*Exercise requirements*
Only the lines from the one containing "Q: What does HSE06 hybrid DFT give for Ba2Sr3Pd" through the final line of the entries below are wanted, each copied exactly.

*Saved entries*
* * * * *

First-principles data

We ran r²SCAN+D3(BJ) on a (10-10)-oriented surface of CaO2Zn (P3_121, No. 152) (t_film = 6.3 Å) and found that its CBM depth below vacuum is 2.14 eV. We ran HSE06 on the (010) surface of CuGeSiP3 (Cm) (7.5 Å film) and found that its CBM depth below vacuum is 5.02 eV. We ran HSE06 on a sheet of lead(II) iodide (P3m1, No. 156) (thickness of 4 layers) and found that its CBM depth below vacuum is 3.66 eV. When the (100) surface of ScTaO4 (Pmn21) (7.8 Å film) is calculated with LDA, the CBM depth below vacuum is 3.23 eV.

First-principles data

r²SCAN run on Li2Mg3Sn2 (space group Ibam) finished: mean atomic volume = 22.3 Å3/atom
r²SCAN+rVV10 run on monoclinic Rh3MnS6 (space group P21) finished: mean atomic volume = 15.9 Å3/atom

When monoclinic BiGeS4 [C2/m, no. 12] is calculated with r2SCAN+rVV10, the mass per unit volume is 4.86 g/cm^3, the decomposition energy (negative if stable) is 71 meV/atom and the energy of cohesion is 3.47 eV per atom. We ran HSE06+D3 on triclinic Ti8RuCu2Te [P-1, no. 2] and found that its mass per unit volume is 6.80 g/cm^3. When orthorhombic LaScHfO5 [P212121, no. 19] is calculated with r2SCAN meta-GGA, the mass per unit volume is 6.48 g/cm^3, the decomposition energy (negative if stable) is 137 meV/atom and the energy of cohesion is 7.28 eV per atom. We ran r2SCAN+rVV10 on orthorhombic TiTeF8 [P212121, no. 19] and found that its mass per unit volume is 3.89 g/cm^3, its decomposition energy (negative if stable) is 9 meV/atom and its energy of cohesion is 4.41 eV per atom. We ran r2SCAN+U on trigonal SmCuZnAs2 [P3m1, no. 156] and found that its mass per unit volume is 7.08 g/cm^3. We ran r2SCAN meta-GGA on CuHg(SeO3)2 [P21/c] and found that its mass per unit volume is 5.80 g/cm^3, its decomposition energy (negative if stable) is -7 meV/atom and its energy of cohesion is 3.39 eV per atom. We ran r2SCAN meta-GGA on monoclinic InZr3N5 [Cm, no. 8] and found that its mass per unit volume is 6.28 g/cm^3, its decomposition energy (negative if stable) is 85 meV/atom and its energy of cohesion is 6.17 eV per atom. When tetragonal CaCrSb [P4/nmm, no. 129] is calculated with r2SCAN+rVV10, the mass per unit volume is 4.84 g/cm^3, the decomposition energy (negative if stable) is 38 meV/atom and the energy of cohesion is 3.61 eV per atom. We ran optB86b-vdW on Mg2Si2Te3 [R-3m] and found that its mass per unit volume is 4.38 g/cm^3, its decomposition energy (negative if stable) is 85 meV/atom and its DOS at EF is 0.05 per eV per atom. We ran r2SCAN meta-GGA on tetragonal Fe2CoNi [P4/mmm, no. 123] and found that its mass per unit volume is 8.31 g/cm^3, its decomposition energy (negative if stable) is 75 meV/atom, its energy of cohesion is 4.77 eV per atom and its DOS at EF is 1.07 per eV per atom. We ran r2SCAN+rVV10 on monoclinic Re2RuZn2P3 [Pm, no. 6] and found that its mass per unit volume is 10.07 g/cm^3, its decomposition energy (negative if stable) is 95 meV/atom, its energy of cohesion is 4.89 eV per atom and its DOS at EF is 0.25 per eV per atom. We ran r2SCAN meta-GGA on orthorhombic ordered PtGe0.5Si0.5 [Pmn21, no. 31] and found that its mass per unit volume is 12.94 g/cm^3, its decomposition energy (negative if stable) is 17 meV/atom, its energy of cohesion is 5.55 eV per atom and its DOS at EF is 0.22 per eV per atom.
Q: What does revM06 give for GaAl3AsSb3 in P3m1 (-1.2% uniaxial strain along [0001])?
A: The volume per atom is 27 Å3/atom.

Q: What does GGA-PBEsol give for NaLiCdO2 in #12?
A: The volume per atom is 13 Å3/atom.

Q: What does HSE06 hybrid DFT give for Ba2Sr3Pd in #71?
A: The volume per atom is 52 Å3/atom.

Q: What does HSE06 hybrid DFT give for Ca3Mg3Ag2Au4 in Cm?
A: The volume per atom is 23 Å3/atom.

Task: estimate the r2SCAN meta-GGA result for CdSbS2Br in C2/m.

* * * * *

*Answer to the problem*
Q: What does HSE06 hybrid DFT give for Ba2Sr3Pd in #71?
A: The volume per atom is 52 Å3/atom.

Q: What does HSE06 hybrid DFT give for Ca3Mg3Ag2Au4 in Cm?
A: The volume per atom is 23 Å3/atom.

Task: estimate the r2SCAN meta-GGA result for CdSbS2Br in C2/m.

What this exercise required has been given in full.